John Stott continues in his commentary: “What does Paul mean by ‘nature’ in Romans 1:26-27? Some homosexuals argue that their relationships are not ‘unnatural’, since they’re perfectly natural to them. John Boswell has writtenthat ‘the persons Paul condemns are manifestly not homosexual: what he derogates are homosexual acts committed by apparently heterosexual people.’   This would mean that abandoning natural relations, and exchanging them for unnatural would not apply to homosexuals.

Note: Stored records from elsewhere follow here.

Estimates, from a fitted model

ML-estimated total thermal conductivity [W/(m K)]
Sr2I2Cl4O13, 1.04
BaZrS$_{2.98}$Se$_{0.02}$, 1.42
Cs$_2$GeHg$_6$S$_7$Te, 0.274
SnMgAs$_2$, 5.6
Pb2SnO4 [I41/acd], 1.82
CaCuN, 5.9
Ge0.2Pb0.8S, 0.62
Cu$_7$P$_3$S$_{11}$, 2.24
MgGe$_{0.08}$C$_{0.92}$O$_3$ [R$\bar{3}$c, no. 167], 6.3
Tm$_2$HoSb$_3$, 12.5
VCoO$_2$, 7.0
Al$_5$Fe$_3$O$_{12}$, 9.1
Ba0.05Ca4.95P8, 3.09
AuGaY, 15.3
Al$_{0.5}$Sc$_{0.5}$N [P6$_3$mc, no. 186], 18.7
Bi$_{0.1}$As$_{0.9}$In, 5.9
Fe$_2$Cu$_2$Ba$_3$O$_5$Se$_2$, 2.63
SrSiZn$_3$P$_4$, 2.24
Cu$_{0.14}$Hg$_{0.86}$Al$_2$Se$_4$, 1.16
SbIrF$_7$, 1.99
Cl$_4$Sn, 1.25
Ag$_3$SiP$_7$, 1.60
Tm$_6$TbSbS$_2$O$_{10}$, 1.69
Er2SiGe2O9, 3.68
AgNdS$_2$ [Fm$\bar{3}$m, no. 225], 1.05
Al$_{1.63}$Fe$_{0.37}$O$_3$, 9.3
InAl$_4$Ge$_4$HO$_{16}$, 3.49
FeAl$_2$, 9.2
P$_2$PtS$_7$, 5.9
Bi$_2$Cs$_3$I$_6$Br$_3$, 0.201
Ta0.8Sb0.2I5 [P-1], 0.61
TiTeSe$_6$Ag$_2$ [R3, no. 146], 0.449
crystal	symmetry	case	theory	remark	result
fcc nickel	-	dilute solid solution of barium	ML-r2SCAN meta-GGA	-	ΔH_sol (elemental solute reference) 5.00 eV
Ta3TiC4	I4mm, tetragonal	-	ML-r2SCAN meta-GGA	-	estimated bandgap 0.00 eV
Ca2ZnO3	Cmc21	interstitial O	ML-r²SCAN with HSE06 band edges	further charges may be stable	(0/-) defect level above the top of the valence band 2.20 eV
In0.75Ga0.25As0.5625P0.4375/GaSb heterojunction (substrate: InAs(001))	-	-	ML-HSE06 + SOC	this method failed a lab check	CBO (GaSb relative to In0.75Ga0.25As0.5625P0.4375) 0.70 eV
RuLa2Ge2	C2/m, monoclinic	-	ML-r2SCAN meta-GGA	-	B_0 73 GPa
In0.0625Ga0.9375N/Al0.6875Ga0.3125N on AlN(0001)	-	-	ML-HSE06 + SOC	this method failed a lab check	VBO (In0.0625Ga0.9375N relative to Al0.6875Ga0.3125N) 0.77 eV
MnCr2O4	Pnma	-	ML-r²SCAN+U and HSE06	-	ε(0) 12.6
PuOsO4(011) slab	Cmmm, orthorhombic	-	an ML model of the study of adsorption in HSE06 (starting from r²SCAN's structures)	-	DFT-HSE06 adsorption energy of atomic sulfur -0.50 eV
PtMnBi2O6	C2/m, monoclinic	-	ML-r²SCAN+U	-	average electron effective mass 0.85 m_0
AlBa2AsSe5	Cmc2_1, orthorhombic	-	ML-r²SCAN+rVV10	without LO-TO splitting	highest Γ-point phonon frequency 408 cm⁻¹
amorphous Ba64In23Co13 oxide	-	-	ML-r2SCAN meta-GGA	a learned potential made the glass	static k value 16.1
La2PbO6(011) slab	P-1, triclinic	-	ML-r²SCAN+U+rVV10	-	surface energy 0.81 J m⁻²
Ca4AuSn8	Pmm2	-	ML-r2SCAN meta-GGA	-	ρ(300 K) 39.6 μΩ·cm
Na (110) [Im-3m] grown on BaNiO3 (10-10) [P6_3/mmc]	-	-	ML-r²SCAN+rVV10	this method failed a lab check	work per unit area to separate the interface into two free surfaces 1.23 J m⁻²
PtSn4 on top of InGaAs2 (001)	-	-	ML-r²SCAN with HSE06 band edges	this method failed a lab check	n-SBH -0.02 eV
ordered Sr0.25Ca0.75S	Cm, monoclinic	-	ML-r²SCAN+rVV10	-	shear elastic modulus 28.1 GPa
SnZrSi2S6	P-31c, trigonal	-	ML-HSE06 hybrid DFT	-	estimated bandgap 1.68 eV
SrLaGaSnTe2Se2	P1	-	ML-r²SCAN+rVV10	-	B_0 37.9 GPa
AuCrGeTe5	Pm	-	ML-r²SCAN+rVV10	-	estimated bandgap 0.00 eV
GaN covered by a-La0.8Ga0.2O1.5	-	-	ML-r²SCAN with hybrid band edges	a learned potential made the glass; this method failed a lab check	CBO (La0.8Ga0.2O1.5 relative to GaN) 1.65 eV
bilayer CuTe2Br	-	-	ML-r²SCAN+rVV10	this method failed a lab check	energy per unit area required to separate the layers 0.314 J m⁻²
Al2SiO5	C2221	-	ML-r²SCAN+rVV10	-	ΔE_f -3.20 eV atom⁻¹
W (110)/rutile-type GeO2 (100)	-	-	ML-r²SCAN+rVV10 with HSE06 band edges	-	n-SBH 0.27 eV
titanium(III) oxyfluoride	P4/mmm, tetragonal	-	ML-r²SCAN+rVV10	-	B_0 211 GPa
amorphous As35Sc33Al22Ti10 oxide	-	-	ML-r2SCAN meta-GGA	a learned potential made the glass	estimated band gap including tail states 3.41 eV
F-43m ZnTe(110) on Fm-3m KF(100)	-	-	ML-r²SCAN+rVV10 with HSE06 band edges	-	VBO (ZnTe relative to KF) 3.63 eV
CaIn2S4	Cccm	Fe on In's site	ML-r²SCAN with HSE06 band edges	further charges may be stable	(0/-) defect level above the top of the valence band 1.97 eV
ZnVAl12Mn7Sb2(100) slab	C2, monoclinic	-	ML-r2SCAN meta-GGA	-	electron work function 4.33 eV
Sn3Be6Ba2S12	P-42m, tetragonal	temperature: 300	ML-r²SCAN+rVV10	-	average lattice thermal conductivity κ_L at 300 K without isotope scattering (Boltzmann transport equation, r2SCAN) 2.24 W/mK
Zn2MgTe3	Cc, monoclinic	-	ML-r²SCAN and r²SCAN+rVV10	-	ε(0) 9.2
Pd3Bi8Ni3Lu6	C222_1, orthorhombic	-	ML-HSE06 hybrid DFT	-	estimated bandgap 0.00 eV
PbCdO3	R3c	(01-15) surface	ML-r2SCAN meta-GGA	-	surface energy 1.08 J m⁻²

Within ML-HSEsol, Sr6Ca2Te3SeO4 (Cmc2_1) is found to have a static dielectric constant of 12.4.
Li2ZnSiTe4 (I-4) was studied in ML-r2SCAN and r2SCAN+rVV10, where its static dielectric constant equals 8.5.
Within ML-r2SCAN meta-GGA, Mg2AlBO4F2 (Pnma) is found to have a static dielectric constant of 6.8.
Within ML-r2SCAN meta-GGA, La2SeS2 (P-3m1) is found to have a static dielectric constant of 16.9.
Within ML-r2SCAN meta-GGA, Sr3Zn3Te2O12 (Ia-3d) is found to have a static dielectric constant of 9.8.
CdInGaSnAs4 (C2/c) was studied in ML-r2SCAN and r2SCAN+rVV10, where its static dielectric constant equals 17.1.
Within ML-r2SCAN0, Sr4La2Ge2O11 (P4_2/mcm) is found to have a static dielectric constant of 17.7.
Within ML-r2SCAN, with HSE06's ε∞, Mg6Ti3NiP2O18 (P21/c) is found to have a static dielectric constant of 12.8.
Compound; Symmetry; Theory; m_h* [m₀]
monoclinic KLiThBi₃Se₃S₅; Pc, #7; ML-r2SCAN+rVV10; 0.92
triclinic ordered Mg₀.₅Hg₀.₅AgRuF₆; P1̄, #2; ML-r²SCAN; 12.8
NaHgPd2F6; R3; ML-r²SCAN; 7.1
KCdNiCl6; C2; ML-r2SCAN+U+rVV10; 8.0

# Output of a DFT surrogate for materials that may not exist

Calculations on ZrAs on InGaAs2(110) with ML-r²SCAN yield a specific interfacial energy of 0.8 J/m2.

With ML-r²SCAN, we obtain for MnPt9Cu2 (P4/mmm) a formation energy from the elements of -0.3 eV per atom.

Calculations on the Ge2Mn2O5(OH)4 bilayer (space group No. 1) with ML-r²SCAN+rVV10 (remark: this method failed a lab check) yield an ideal work of separation of 0.57 J/m2.

Calculations on Zr3Au in contact with BAs(001) with ML-r²SCAN with HSE06 band edges (remark: this method failed a lab check) yield an electron injection barrier of 1.0 eV.

Calculations on the point defect H_i in orthorhombic Zn2GaO2N (Cmc2_1, #36) with an ML model of the study of a defect (r²SCAN, against HSE06's band edges) (remark: further charges may be stable) yield a defect formation energy for a midgap Fermi level, minimized over the allowed atomic chemical potentials of 0.5 eV.

Calculations on Ag(H3)3 (P-1) with ML-r²SCAN+rVV10 yield an effective mass of electrons of 0.7 m₀.

With ML-r²SCAN+U and HSE06, we obtain for SrNiVO(PO4)2 (Pnma) a static k value of 9.

With an ML model of a dielectric-dependent hybrid + spin-orbit coupling, we obtain for KNb0.5Sb0.5O3/NaSbO3 on Ca0.5Pb0.5HfO3(001) (remark: this method failed a lab check) a conduction-band offset (NaSbO3 minus KNb0.5Sb0.5O3) of -1.8 eV.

“John Stott answers, that Richard Hays has written a thorough exegetical rebuttal of this interpretation.  He provides ample contemporary evidence that the opposition of ‘natural’ and ‘unnatural’ was ‘very frequently used…as a way of distinguishing between heterosexual and homosexual behavior’. 
 
“Besides, differentiating between sexual orientation and sexual practice is a modern concept; ‘to suggest that Paul intends to condemn homosexual acts only when they are committed by persons who are constitutionally heterosexual is to introduce a distinction entirely foreign to Paul’s thought-world’, in fact a complete anachronism. 
 
“So then, we have no liberty to interpret the noun ‘nature’ as meaning ‘my’ nature, or the adjective ‘natural’ as meaning ‘what seems natural to me’. On the contrary, (‘natural’) means God’s created order. To act ‘against nature’ means to violate the order which God has established, whereas to act ‘according to nature’ means to behave ‘in accordance with the intention of the Creator’”.